Entering play on Thursday, the Atlanta Braves trailed the Washington Nationals by 4.0 games in the National League East. As strange as this may sound, that isn’t going to be the biggest storyline in their drive to the playoffs.
Rather, the Andrelton Simmons saga is going to grab everyone’s attention.
First off, there is the injury to consider.
As he was covering third base on Tuesday evening against the Seattle Mariners, Simmons somehow rolled his ankle. And as of Thursday, the word was that the club hoped to avoid putting him on the disabled list and that "he is considered day to day," per MLB.com's Adam Lewis.
Unfortunately, the prognosis isn’t good.
As David O’Brien from the Atlanta Journal-Constitution wrote, the chance that he would be ready for Friday's tilt against the Nationals “seemed to worsen after the game when Simmons’ ankle swelled again soon after he removed an ice bag from it.” More will be revealed in the coming days, of course, but this is an unfortunate development.

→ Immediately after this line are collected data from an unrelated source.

compound & space group & case & theory & remark & result \\
\hline
layer-ordered wurtzite AlN with Y on 16.7% of cation sites, filling one basal plane after the next adjacent one & - & σ = 0, Al$_{40}$Y$_8$N$_{48}$ supercell & HSE06 hybrid DFT & this method missed its lab check & calculated bandgap (counting any defect levels) 4.06 eV \\
OH-terminated a-WO$_3$ (4.1 OH/nm²) as a model for tungsten native oxide & - & reaction Hf(OtBu)4 → Hf(OtBu)3* + OtBu* (Hf(OtBu)4 = tetrakis(tert-butoxo)hafnium), cell footprint 1.46 nm² & r2SCAN+rVV10 & this method missed its lab check on barriers; a higher saddle may lie on the way; one patch of a glass that a learned potential made & activation energy from the adsorbed state 0.06 eV; E$_{TS}$ − E(separated reactants) -1.40 eV \\
a free-standing (010) film of 6 cation layers cut from polar orthorhombic (Pca21) ZrO2 & - & polar axis c, at -3% biaxial strain, bare & r2SCAN+rVV10 & not checked against measurements; the k-mesh can miss a band edge & ionisation potential referenced to the higher of the two faces' vacuum levels 7.66 eV; E$_{vac}$ − E$_{VBM}$ at the surface with the lower E$_{vac}$ 7.62 eV; electron affinity E$_{ea}$ of the termination with the higher vacuum energy 3.75 eV; electron affinity χ at the face with the lower vacuum level 3.72 eV; calculated bandgap (counting any surface states) 3.91 eV \\
Zn-Mo co-doped h-BN-like GaN (6.25% Zn, 2.08% Mo of cation sites), constrained to be planar & - & unstressed, disorder represented by a single Ga$_{44}$Zn$_3$MoN$_{48}$ quasirandom cell & HSE06 on r2SCAN+rVV10 geometries & not checked against measurements & ΔE$_v$ relative to wurtzite (anion alignment) 0.22 eV; LUMO level relative to the wurtzite phase's LUMO, aligned at the anions 0.35 eV \\
WNiP & No. 189 & relaxed using the r2SCAN functional & HSE06 hybrid DFT & - & (ρ₀λ)_a, constant mean free path 16.2 ×10⁻¹⁶ Ω m²; ρ₀λ product along c (constant mean free path approximation) 16.9 ×10⁻¹⁶ Ω m²; resistivity × mean free path (constant MFP, based on direction-averaged conductivity) 16.5 ×10⁻¹⁶ Ω m² \\
CoH(PF$_3$)$_4$ on the Co/Si-terminated (100) surface of CoSi & - & - & detailed balance with unit sticking on r2SCAN+rVV10//rev-vdW-DF2 & the same calculation in rev-vdW-DF2 missed its lab check on binding energies; the slab's lower magnetic state isn't used & log10(k$_{des}$/s⁻¹) at 200 °C 8.9; log10(k$_{des}$/s⁻¹) at 300 °C 10.4; log10(k$_{des}$/s⁻¹) at 400 °C 11.4 \\
reaction of GeCl$_4$ with SiH$_2$Cl$_2$ to form GeCl$_3$SiHCl$_2$ and HCl in the gas phase & - & - & ωB97X-D3(BJ) & - & interatomic distance R(Ge-Si) of the newly created bond in the first product 2.36 angstrom; Ge–Si Mayer bond order in the first product (new bond) 0.84; first product's Hirshfeld charge on germanium 0.31 e; length of the newly formed H–Cl bond in the second product 1.28 angstrom; Mayer bond order of the second product's new hydrogen–chlorine bond 0.99 \\
bare non-crystalline Al$_2$O$_3$ & - & Cl atom (bonded to Al of the surface) of reacted HCl (split into Cl (on Al) and H (on O)), adsorbate coverage of 0.90 per nm² & r2SCAN ΔSCF on r2SCAN+rVV10 geometries & not checked against measurements; one small patch, and a learned potential made the glass; other products may be lower & Cl 2p3/2 core-electron binding energy shift (ΔCEBE) relative to Cl bound to H in an isolated HCl molecule -3.00 eV; Cl 2p3/2 CLS in the initial-state approximation, relative to Cl bonded to H in isolated HCl molecules -1.30 eV; Cl 2p3/2 BE shift due to final-state effects, referenced to Cl bound to H in HCl vapor -1.70 eV \\
Pt$_3$Si & No. 62 & geometry optimized at the r²SCAN level, axis convention c < a < b & r2SCAN + Boltzmann transport with a constant relaxation time & this method missed its lab check on Hall coefficients for a constant mean free path; a component's sign depends on the scattering that is assumed & ordinary R$_H$ at 295 K (H ∥ a, low-field limit, negative if electron-like) 9.74 ×10⁻¹⁰ m³/C; ordinary Hall effect (OHE) coefficient in a weak b-axis magnetic field at 295 K (negative for electrons) 1.69 ×10⁻¹⁰ m³/C; ordinary weak-field Hall coefficient at 295 K with the field along the c axis (negative for electron-like carriers) 12.1 ×10⁻¹⁰ m³/C; direction-averaged ordinary low-field Hall coefficient R$_H$ at 295 K (negative for electrons) 7.84 ×10⁻¹⁰ m³/C \\
solid Zn(C8H14NO2)2 (C8H14NO2 has SMILES CCCN=C(C)C=C([O-])OC) & - & molecular crystal in the P-1 structure, primitive cell of 2 formula units & PBE0-D4//rev-vdW-DF2 & the same calculation in rev-vdW-DF2 missed its lab check on differences between like compounds; melting and decomposition are ignored; this method overstates metal-organics' vapor pressures, on average over tenfold & vapour pressure at 25 °C expressed as log₁₀(p/Pa) -2.0; vapour pressure at 125 °C expressed as log₁₀(p/Pa) 3.3; vapour pressure at 175 °C expressed as log₁₀(p/Pa) 5.1; vapour pressure at 225 °C expressed as log₁₀(p/Pa) 6.5; temperature for a sublimation pressure of 1 Torr 370 K \\
gaseous ZnCl(NiPr2)⁻ & - & doublet, anion of: chloro(diisopropylamido)zinc & ωB97X-D3(BJ) & - & zero-point energy correction 5.298 eV \\
gas-phase dissociative electron attachment e⁻ + SiMe3F → SiMe3⁻ + F & - & - & B2GP-PLYP-D3(BJ)//ωB97X-D3(BJ) & not checked against measurements & thermodynamic threshold (T = 0 K) 6.04 eV \\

Compound, Symmetry, Theory, Result
Na2Li2TiO4, #12, DFT (PBEsol), Voigt–Reuss–Hill shear modulus 50.95 GPa; aggregate Young's modulus Y (VRH) 125.7 GPa; polycrystalline Poisson's ratio ν (Hill average) 0.234; polycrystalline longitudinal sound velocity 7.092 km s⁻¹; polycrystalline shear wave velocity 4.181 km s⁻¹
Ca2TiSnO6, #225, DFT-LDA, maximum zone-centre phonon frequency ω_max of the modelled cell 899.4 cm-1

Computed values

[PBEsol] monoclinic SrCa4CdS6 [C2/m] (remark: without LO-TO splitting): highest zone-center phonon = 269 cm⁻¹
[r2SCAN+rVV10] cubic CrSnO4 [P2_13]: volume = 13.9 Å³ per atom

Regardless of his injury status, Simmons isn’t playing very well. Sure, he is still making highlight-reel plays in the field, but at the plate, his production has plummeted.
Going into action on Thursday, he was hitting .249 with a .297 on-base percentage. True, that is remarkably close to the .248 batting average and .296 OBP he put up all of last year, but his power numbers have all but disappeared.
Comparing an entire season’s worth of statistics versus 107 games isn’t fair, however, so let’s dig a bit deeper. In the first 107 games in 2013, he had 11 home runs and was slugging .370, per splits over at Baseball-Reference. This season, he has five long balls and a meager .340 slugging percentage.
The decline in power is at the heart of an offensive WAR that has fallen from 2.2 in 2013 to 0.5 this year. Make no mistake: It is hurting the offense as a whole.
The lack of production and potential DL stint bring us to the fun stuff. What are the Braves going to do if Simmons isn’t healthy? And if he is healthy, but remains unproductive, does general manager Frank Wren make a move?
One option is to call up No. 1 prospect Jose Peraza.
Currently at Double-A Mississippi, Peraza is a burner on the basepaths and has a .358 OBP in 172 at-bats after his promotion from Single-A Lynchburg. Bringing him up wouldn’t be ideal by any stretch of the imagination, but he could provide the same type of offensive lift that Tommy La Stella did when he was promoted to replace Dan Uggla.
Another option is to move the newly acquired Emilio Bonifacio to shortstop and make Simmons the reserve infielder. That limits Bonifacio’s value as a utility player, though. Part of the reason he was acquired was that he could play in the infield and the outfield.
Any way we look at the Braves, Simmons is the X-factor as the playoffs draw closer.